From the moment Pete Seeger tried to cut the power at the 1965 Newport Folk Festival debut of Bob Dylan's electric band, rock's cultural influence and business potential have been grasped by a rare assortment of ambitious and farsighted musicians and businessmen. Jon Landau took calls from legendary producer Jerry Wexler in his Brandeis dorm room and went on to orchestrate Bruce Springsteen's career. Albert Grossman's cold-eyed assessment of the financial power at his clients' fingertips made him the first rock manager to blaze the trail that David Geffen transformed into a superhighway. Dylan's uncanny ability to keep his manipulation of the business separate from his art and reputation prefigured the savvy -- and increasingly cynical -- professionalism of groups like the Eagles.

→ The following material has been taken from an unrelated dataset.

surface without its Hf atom and 4 F] + HfF₃(acac) + SnF(acac)", "eV": {"r²SCAN+rVV10": 3.12, "HSE06-D3(BJ)": 2.7, "rev-vdW-DF2": 2.25, "RPBE": 0.29, "ωB97M-V": 3.16}, "agreement": "The 4 methods with dispersion agree on the sign, and span 0.91 eV, or 29% of r²SCAN+rVV10's value. RPBE, without dispersion, has the same sign as r²SCAN+rVV10."}], "states": {"about": "All of these are r²SCAN+rVV10's, unless a key names another method. An atom's number is its place in the cell, and a bonded neighbour is any atom within about 1.3 times the sum of the covalent radii. A slab's gap and edges are those of the whole thin slab at its k-points, surface states and underside included, so they aren't the material's own. Where a molecule has no bound empty level, its LUMO is a state of its box. The dipole is the whole cell's, and is positive where its positive end is on top. Numbers differ from state to state. Positions are those of the reacting atom, its ligands and their bonded neighbours, or of the atoms around a vacancy, with the vacuum along +z.", "each": [{"state": "the starting surface", "formula": "Hf₃₂F₁₂₈", "bonded_neighbours_Å": {"Hf30": "F148 1.87, F128 2.01, F134 2.02, F117 2.02, F139 2.04, F109 2.11"}, "bonds_that_tie_it_to_the_surface_Å": {"Hf30": [2.01, 2.02, 2.02, 2.04, 2.11]}, "bader_charges_e": {"Hf30": 2.91}, "gap_eV": {"r²SCAN+rVV10": 6.05, "HSE06-D3(BJ)": 7.61}, "band_edges_from_the_vacuum_eV": {"r²SCAN+rVV10": {"highest_filled": -10.83, "lowest_empty": -4.78}, "HSE06-D3(BJ)": {"highest_filled": -11.99, "lowest_empty": -4.38}}, "dipole_e_Å": 0.0, "positions_Å": "Hf30 4.20 6.51 17.83; F109 5.38 6.00 16.17; F117 4.10 4.52 18.15; F128 5.95 7.34 18.35; F134 3.69 8.34 17.14; F139 2.76 6.08 16.46; F148 3.32 6.80 19.46"}, {"state": "the surface with 1 acac on its Hf atom and 1 F fewer", "formula": "Hf₃₂C₅H₇O₂F₁₂₇", "other_starts_relaxed_by_dft_lie_higher_by_eV": [0.0, 0.1, 0.29], "bonded_neighbours_Å": {"Hf30": "O160 2.04, O166 2.04, F134 2.05, F128 2.06, F117 2.07, F109 2.09, F139 2.11"}, "bonds_that_tie_it_to_the_surface_Å": {"Hf30": [2.05, 2.06, 2.07, 2.09, 2.11]}, "ligands'_bonds_to_metal_atoms_Å": ["acac: O160–Hf30 2.04, O166–Hf30 2.04"], "rise_from_its_starting_place_Å": 0.04, "bader_charges_e": {"Hf30": 2.89, "O160": -1.23, "O166": -1.24, "sum over the ligands": -0.51}, "gap_eV": {"r²SCAN+rVV10": 3.62, "HSE06-D3(BJ)": 4.54}, "band_edges_from_the_vacuum_eV": {"r²SCAN+rVV10": {"highest_filled": -7.2, "lowest_empty": -3.58}, "HSE06-D3(BJ)": {"highest_filled": -7.7, "lowest_empty": -3.16}}, "dipole_e_Å": 1.01, "positions_Å": "Hf30 4.22 6.52 17.87; F109 5.43 5.96 16.26; F117 3.92 4.47 17.96; F128 5.82 7.81 18.07; F134 3.55 8.33 17.20; F139 2.84 6.07 16.34; O160 5.09 5.96 19.63; C161 4.59 5.30 20.62; C162 5.56 4.51 21.42; C163 3.23 5.33 20.92; C164 2.28 6.04 20.18; C165 0.86 6.13 20.59; O166 2.59 6.66 19.08; H167 5.12 4.15 22.35; H168 6.45 5.11 21.62; H169 5.87 3.66 20.82; H170 2.89 4.81 21.80; H171 0.70 5.73 21.59; H172 0.26 5.55 19.88; H173 0.52 7.16 20.53"}, {"state": "Hacac", "formula": "C₅H₈O₂", "bonded_neighbours_Å": {"H1": "O8 1.03"}, "bader_charges_e": {"H1": 0.65, "O8": -1.2}}, {"state": "HF", "formula": "HF", "bonded_neighbours_Å": {"H1": "F2 0.92"}, "bader_charges_e": {"H1": 0.72, "F2": -0.72}}, {"state": "the surface without its Hf atom and 4 F", "formula": "Hf₃₁F₁₂₄", "other_starts_relaxed_by_dft_lie_higher_by_eV": [0.05, 0.13, 0.31], "bonded_neighbours_Å": {"F136": "Hf30 1.91", "F115": "Hf24 1.88", "Hf21": "F126 1.88, F138 1.89, F108 2.01, F109 2.11, F125 2.13, F112 2.14", "Hf24": "F115 1.88, F140 1.89, F141 2.03, F116 2.07, F121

Fred Goodman, a longtime rock critic and journalist, digs into the contradictions and ambiguities of a generation that spurned and sought success with equal fervor. The Mansion on the Hill, named after a song title used by Hank Williams, Neil Young, and Bruce Springsteen, breaks new ground in our understanding of the people and forces that have shaped the music.
About the Author
Fred Goodman is a writer specializing in the music and entertainment business. From 1987 to 1990 he was a senior editor at Rolling Stone, where he is now a contributing editor. He has written for The New York Times, Vanity Fair, GQ, M, and The Village Voice. He lives in White Plains, New York.